Now look at the opening guitar part from The Beatles’ Michelle (1965) that predates both Taurus and Stairway:
We are in Fm now, working off only the top three strings of the guitar, but you can hear/see the descending line within the Fm, before resolving to a C at the end. Among other songs that predate Taurus, Michelle was used by Zeppelin’s defense attorney as a key example of this “common ancestor” motif in the trial.
Also look at Jim Croce’s Time in a Bottle, which is roughly contemporary with Stairway and Taurus:
We are in Dm now, and the part places the descending line in the middle of the Dm chord, not at the bottom of it. It also adds a fancy flourish of chords at the end. I didn’t play the descending line separately as you get the idea now.
Here’s an old video of Davey Graham playing a similar Am descending line that predates all of them:
So what does all this mean?
The first person who came up with this descending line might have gotten copyright protection for it under today’s standards, because it is more than merely a “building block” like a note or a chord that never gets protection. But that protection would have long ago expired. So the line is a common design tool available for all.
This doesn’t mean that every part using this line is unprotectable. What counts for copyright protection is the originality the composer adds to the line—the exact way they implement this design tool. Jimmy Page added counterpoint (the ascending line you hear on the high string of the guitar) as well as different chords. Someone who copies that entire exact part may infringe Zeppelin’s copyright. California didn’t add much. He played the line through until shifting to a final D. Nonetheless, if someone copied the entire exact Taurus part—all the way to the D—then maybe there could be infringement. McCartney, writing Michelle, and Croce in Time in a Bottle, add nice turn arounds at the end. Graham goes into the melody of Cry Me a River (this was a cover anyway).

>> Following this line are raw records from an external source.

SrNiIn4 (Cmcm) by r²SCAN → magnetization M 0.00 Bohr magnetons per atom
Pb7HfSn8Te16 (111) (P1) by r²SCAN → surface energy per unit area 0.18 J/m²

r²SCAN predicts that an Y-on-Ti substitution (YTi) in tetragonal barium metatitanate in P4mm (remark: the perfect host is probably unstable at 0 K) has a Bader charge of the Y atom (defect charge -1) of 2.17 e.
r²SCAN gives Y on Ge's site in zinc-blende GeSi in F-43m (remark: this charge state isn't settled) a Bader charge of the Y atom (defect charge +1) of 1.65 e.
r2SCAN+rVV10 predicts that a top Y atom (originally bonded to 8 F) carrying 2 Me2amd (the surface has 2 F fewer; Me2amd = N,N'-dimethylacetamidinate) on YF₃ (010) surface (surface area of 1.66 nm² per cell) (remark: a state may be metastable) has a Bader charge of the Y atom of 2.35 e, a total Bader charge of the ligands of -1.32 e, an outward displacement of the Y atom of 0.04 Å, a length of the Y atom's shortest bond to the surface of 2.25 Å and a number of the Y atom's remaining bonds to the surface of 6.
r²SCAN gives an Y-on-Pb substitution (YPb) in ordered PbZr₀.₅Ti₀.₅O₃ in R3m (substitutional site 3a, coordination number 9 with O ligands, mean bond length at the site 2.77 Å) a Bader charge of the Y atom (defect charge +1) of 2.27 e.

Computed values

Within SevenNet-l3i5 (machine-learned potential), AgAuCuZn (Pmmm, #47) is found to have a formation energy per atom of -0.09 eV per atom.
PtSi2 (Pnnm) was studied in r²SCAN+rVV10, where its formation energy per atom equals -0.42 eV per atom.
CHfRu (P-62m, #189) was studied in WC (remark: doubtful: it includes the strain energy of another functional's geometry), where its formation energy per atom equals -0.33 eV per atom.
Within DFT-PBEsol, Ba2CuPdSn6 (Amm2) is found to have a formation energy per atom of -0.59 eV per atom.
Within PET-OMAD-S (machine-learned potential), TaNbAs2 (Imm2) is found to have a formation energy per atom of -0.67 eV per atom.
NaCl-type GaN was studied in WC, where its formation energy per atom equals -0.32 eV per atom. Experiment gives GaN (P63mc) a formation enthalpy of -37.7 kcal/mol (N2 equilibrium pressure).
CdHg2Te3 (Imm2, #44) was studied in r²SCAN+SOC (remark: doubtful: it includes the strain energy of another functional's geometry), where its formation energy per atom equals -0.34 eV per atom.
MoS3TeZr (P3m1, #156) was studied in rVV10, where its formation energy per atom equals -0.86 eV per atom.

{"compound": "LaCe2O4I", "space_group": "P4/mmm", "method": "r²SCAN+U", "m(Ce) [Bohr magnetons]": 0.92}
{"compound": "TlCuMnTe2Se", "space_group": "P2_1/m", "method": "r²SCAN+rVV10", "m(Cu) [Bohr magnetons]": -0.05, "m(Mn) [Bohr magnetons]": 3.74, "m(Se) [Bohr magnetons]": -0.13}
{"compound": "Ag2GaSnSe4", "space_group": "I-4", "method": "r²SCAN+rVV10", "m(Sn) [Bohr magnetons]": 0.06, "m(Se) [Bohr magnetons]": 0.05}
{"compound": "CsMgPdCl6", "space_group": "C2", "method": "r²SCAN+rVV10", "m(Pd) [Bohr magnetons]": 0.54}
{"compound": "NaZnCrF6", "space_group": "P-31c", "method": "r²SCAN+U", "m(Cr) [Bohr magnetons]": 2.42}
{"compound": "Y3Fe6Al2", "space_group": "Im-3m", "method": "DFT (r2SCAN)", "m(Y) [Bohr magnetons]": -0.17, "m(Fe) [Bohr magnetons]": 2.57, "m(Al) [Bohr magnetons]": -0.12}
{"compound": "Mn2UPuO8", "space_group": "Cmmm", "method": "r²SCAN+U", "m(Mn) [Bohr magnetons]": 3.72, "m(U) [Bohr magnetons]": 0.22, "m(Pu) [Bohr magnetons]": 2.84}
{"compound": "Ba3CaMg", "space_group": "Pm-3m", "method": "DFT (r2SCAN)", "m(Ca) [Bohr magnetons]": 0.09, "m(Mg) [Bohr magnetons]": -0.15}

r2SCAN+D3(BJ) run on ZrSnS2Se2 (C2/m) finished: cell volume per atom = 24.8 A^3/atom
DFT-r2SCAN run on MgGa2 (I4/mmm) finished: cell volume per atom = 18.4 A^3/atom; vs observed: MgGa2 (P63/mmc): volume = 19.01 Å³/atom (diffraction)
DFT-r2SCAN run on Ti2PtAl3 (Cmmm) finished: cell volume per atom = 15.3 A^3/atom
PET-MAD-S 1.6 (machine-learned potential) run on Na4SnSe4 (P-421c) finished: cell volume per atom = 27.0 A^3/atom
PET-MAD-S 1.6 (machine-learned potential) run on InBNP (Cm) finished: cell volume per atom = 15.8 A^3/atom
DFT-PBEsol run on Y4Au4Si3Ge (Cm) finished: cell volume per atom = 19.9 A^3/atom
DFT-r2SCAN run on HfCoSi (I4/mmm) finished: cell volume per atom = 14.5 A^3/atom
DFT-PBEsol run on PuIr2Si2 (P4/nmm) (remark: not the ground state) finished: cell volume per atom = 16.4 A^3/atom
DFT-r2SCAN run on TiNiCu2 (P21/m) finished: cell volume per atom = 12.4 A^3/atom
EAM (force field) run on hcp Ni (P63/mmc) finished: cell volume per atom = 10.7 A^3/atom; vs observed: Ni (Fm-3m): volume = 10.94 Å³/atom (293 K, diffraction)
DFT-PBEsol run on UWB4 (Cmmm) finished: cell volume per atom = 10.2 A^3/atom
r2SCAN+rVV10 run on Ti2Cr2C3N (R-3m) finished: cell volume per atom = 9.0 A^3/atom
DFT-PBEsol run on Hf6In2N (P-3m1) finished: cell volume per atom = 19.0 A^3/atom
DFT-r2SCAN run on WIrNi4 (F-43m) finished: cell volume per atom = 11.6 A^3/atom
r2SCAN+SOC run on Pd6Pt2ZnCd3 (I4mm) finished: cell volume per atom = 15.7 A^3/atom
SevenNet-0+D3(BJ) (machine-learned potential) run on Mg2GeO4 (Fd-3m) finished: cell volume per atom = 10.2 A^3/atom; vs observed: volume = 10.01 Å³/atom (diffraction)
DFT-PBEsol run on La3O8 (P-31m) finished: cell volume per atom = 16.7 A^3/atom
DFT-r2SCAN run on PuTa2Rh9 (P-3m1) finished: cell volume per atom = 15.0 A^3/atom
DFT-PBEsol run on ZnIn2Se4 (P-42m) finished: cell volume per atom = 26.6 A^3/atom; vs observed: ZnIn2Se4 (I-4): volume = 26.60 Å³/atom (diffraction)
DFT-PBEsol run on BaCa4Te3Se2 (Cm) finished: cell volume per atom = 30.7 A^3/atom
r2SCAN+D3(BJ) run on BaMo2F8 (Immm) (remark: not the ground state) finished: cell volume per atom = 14.4 A^3/atom
SevenNet-l3i5 (machine-learned potential) run on Al2Te3 (Cc) finished: cell volume per atom = 33.1 A^3/atom
DFT-r2SCAN run on La2PdCuGe2 (P-6m2) finished: cell volume per atom = 22.7 A^3/atom
r2SCAN+D3(BJ) run on Zn6SiGe2O12 (P1) finished: cell volume per atom = 12.9 A^3/atom
Stillinger-Weber (force field) run on Cd2ZnSeTe2 (Cm) finished: cell volume per atom = 29.9 A^3/atom
EAM (force field) run on Co4NiCu2 (R-3m) finished: cell volume per atom = 11.3 A^3/atom
DFT-PBEsol run on TlInF3 (I4/mmm) finished: cell volume per atom = 18.5 A^3/atom
DFT-PBEsol run on W3Co2Al3 (P-62m) finished: cell volume per atom = 14.1 A^3/atom
DFT-r2SCAN run on YScNb2O8 (P2) finished: cell volume per atom = 12.0 A^3/atom
DFT-PBEsol run on La2Pd6SnGe (C2/m) finished: cell volume per atom = 20.2 A^3/atom
DFT-PBEsol run on BaEuH2Cl2 (Imma) finished: cell volume per atom = 19.9 A^3/atom
DFT-r2SCAN run on ZrTiGe (P-62m) finished: cell volume per atom = 18.1 A^3/atom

So how do we figure out what design tools, be they pass through lines or lines of code, are appropriate for protection? That’s the subject of my book project, Method+ology and the Means of Innovation. It seeks to create a “science” of design tools and methods that could then be applied across any field to help think about how abstract a particular tool or method is, which in turn can help lawmakers and courts set good policy for where to draw the lines of IP protection.